Gardening
 is a personal expression. It's "my art." It's a possession. And there's
 the problem. Aldo Leopold said that our land ethic is messed up because
 we treat the land as a possession, something that benefits us alone. If
 we say gardens should have most or all native plants in them, to many 
people that sounds like a personal dogma forced upon creative free will 
-- but that interpretation is being 
filtered through a western culture that puts human self above all else, 
and especially a concept of "American freedom" that is quite the 
antithesis to what an ideal democracy actually stands for (i.e. being selfless). 
 
Just because someone might strongly advocate for all native plant 
gardens does not limit your aesthetic choices -- in fact, it also 
expands your ethical ones, connecting you to your family, your children,
 your children's children, and all other humans and species who are 
bound together in ways we ignore in every aspect of our privileged 
lives.

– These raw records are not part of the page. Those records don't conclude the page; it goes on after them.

r2SCAN with HSE06's shift run on glassy Ge27Sb13Se40S20 (remark: a learned potential made the glass; this method failed a lab check: Tauc gap, between like materials) finished: calculated Tauc gap = 1.58 eV
r2SCAN with HSE06's shift run on glassy 57ZnO-25SnO2-18WO3 (mol%) (remark: a learned potential made the glass) finished: calculated Tauc gap = 3.32 eV, refractive index at 633 nm = 2.017
r2SCAN with HSE06's shift run on glassy 62.9Al2O3-9.5B2O3-13.8SiO2-13.8TiO2 (mol%) (remark: a learned potential made the glass) finished: calculated Tauc gap = 4.36 eV, refractive index at 633 nm = 1.695
r2SCAN with HSE06's shift run on glassy 57HfO2-43TiO2 (mol%) (remark: a learned potential made the glass) finished: calculated Tauc gap = 4.13 eV, refractive index at 633 nm = 2.223
r2SCAN with HSE06's shift run on glassy 29La2O3-71TeO2 (mol%) (remark: a learned potential made the glass) finished: calculated Tauc gap = 4.00 eV, refractive index at 633 nm = 2.047
r2SCAN with HSE06's shift run on glassy Ge15As12In7Se66 (remark: a learned potential made the glass; this method failed a lab check: Tauc gap, between like materials) finished: calculated Tauc gap = 1.68 eV
r2SCAN with HSE06's shift run on glassy 65.9SnO2-13.6In2O3-20.5MgO (mol%) (remark: a learned potential made the glass) finished: calculated Tauc gap = 2.38 eV, refractive index at 633 nm = 2.057
r2SCAN with HSE06's shift run on amorphous Zr42Hf35Si23 oxide (remark: a learned potential made the glass) finished: calculated Tauc gap = 5.37 eV, refractive index at 633 nm = 1.995
r2SCAN with HSE06's shift run on glassy 22.7Y2O3-38TiO2-23.3HfO2-16SiO2 (mol%) (remark: a learned potential made the glass) finished: calculated Tauc gap = 4.51 eV, refractive index at 633 nm = 2.040
r2SCAN with HSE06's shift run on glassy Ge34Te66 (remark: a learned potential made the glass; this method failed a lab check: Tauc gap, between like materials) finished: calculated Tauc gap = 0.474 eV
r2SCAN with HSE06's shift run on glassy Ge22Ga12Sb12Se54 (remark: a learned potential made the glass; this method failed a lab check: Tauc gap, between like materials) finished: calculated Tauc gap = 1.10 eV
r2SCAN with HSE06's shift run on amorphous Si65Zr25Ca10 oxynitride with 44% N (remark: a learned potential made the glass) finished: calculated Tauc gap = 3.73 eV, refractive index at 633 nm = 1.975
r2SCAN with HSE06's shift run on glassy Ge20Se59Te21 (remark: a learned potential made the glass; this method failed a lab check: Tauc gap, between like materials) finished: calculated Tauc gap = 1.26 eV
r2SCAN with HSE06's shift run on glassy Ge40As26Se34 (remark: a learned potential made the glass; this method failed a lab check: Tauc gap, between like materials) finished: calculated Tauc gap = 0.718 eV
r2SCAN with HSE06's shift run on glassy 47.2Al2O3-38Lu2O3-14.8HfO2 (mol%) (remark: a learned potential made the glass) finished: calculated Tauc gap = 5.63 eV, refractive index at 633 nm = 1.832
r2SCAN with HSE06's shift run on amorphous Si77Ca23 oxynitride with 52% N (remark: a learned potential made the glass) finished: calculated Tauc gap = 4.93 eV, refractive index at 633 nm = 1.817
r2SCAN with HSE06's shift run on glassy 95.8HfO2-4.2Sc2O3 (mol%) (remark: a learned potential made the glass) finished: calculated Tauc gap = 5.36 eV, refractive index at 633 nm = 2.120
r2SCAN with HSE06's shift run on glassy Ge44Se44Te12 (remark: a learned potential made the glass; this method failed a lab check: Tauc gap, between like materials) finished: calculated Tauc gap = 0.843 eV
r2SCAN with HSE06's shift run on amorphous Hf45Zr35Si20 oxide (remark: a learned potential made the glass) finished: calculated Tauc gap = 5.41 eV, refractive index at 633 nm = 2.019
r2SCAN with HSE06's shift run on amorphous Sn67In22Si11 oxide (remark: a learned potential made the glass) finished: calculated Tauc gap = 2.48 eV, refractive index at 633 nm = 2.019
r2SCAN with HSE06's shift run on glassy 54HfO2-27SiO2-19ZrO2 (mol%) (remark: a learned potential made the glass) finished: calculated Tauc gap = 5.44 eV, refractive index at 633 nm = 1.942
r2SCAN with HSE06's shift run on glassy 60HfO2-28ZrO2-12SiO2 (mol%) (remark: a learned potential made the glass) finished: calculated Tauc gap = 5.33 eV, refractive index at 633 nm = 2.071
r2SCAN with HSE06's shift run on glassy 50BaO-34HfO2-16ZrO2 (mol%) (remark: a learned potential made the glass) finished: calculated Tauc gap = 5.19 eV, refractive index at 633 nm = 1.940
r2SCAN with HSE06's shift run on glassy 33.1Ta2O5-49.6ZrO2-17.3Al2O3 (mol%) (remark: a learned potential made the glass) finished: calculated Tauc gap = 4.84 eV, refractive index at 633 nm = 2.066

We are a navel gazing group, and at the first call of thinking 
beyond the self we expend more energy denying real freedom than enacting
 it; that's freedom to have clean air, safe water, a sound agricultural 
system full of beneficial pollinators, and a secure economy based on all
 of the above. Native plants in a garden maybe won't save the 
environment, but they'll get us thinking about when and why the 
environment needs saving, and how to think in a radical new way to make 
it happen.
 
 
1 comment:
I agree wholeheartedly with you about water conservation and use of native plants, but disagree that we are a democracy. We are a republic, a nation of people who elect officials to represent us and our interests in Washington. That they often don't is an unfortunate failure of the system.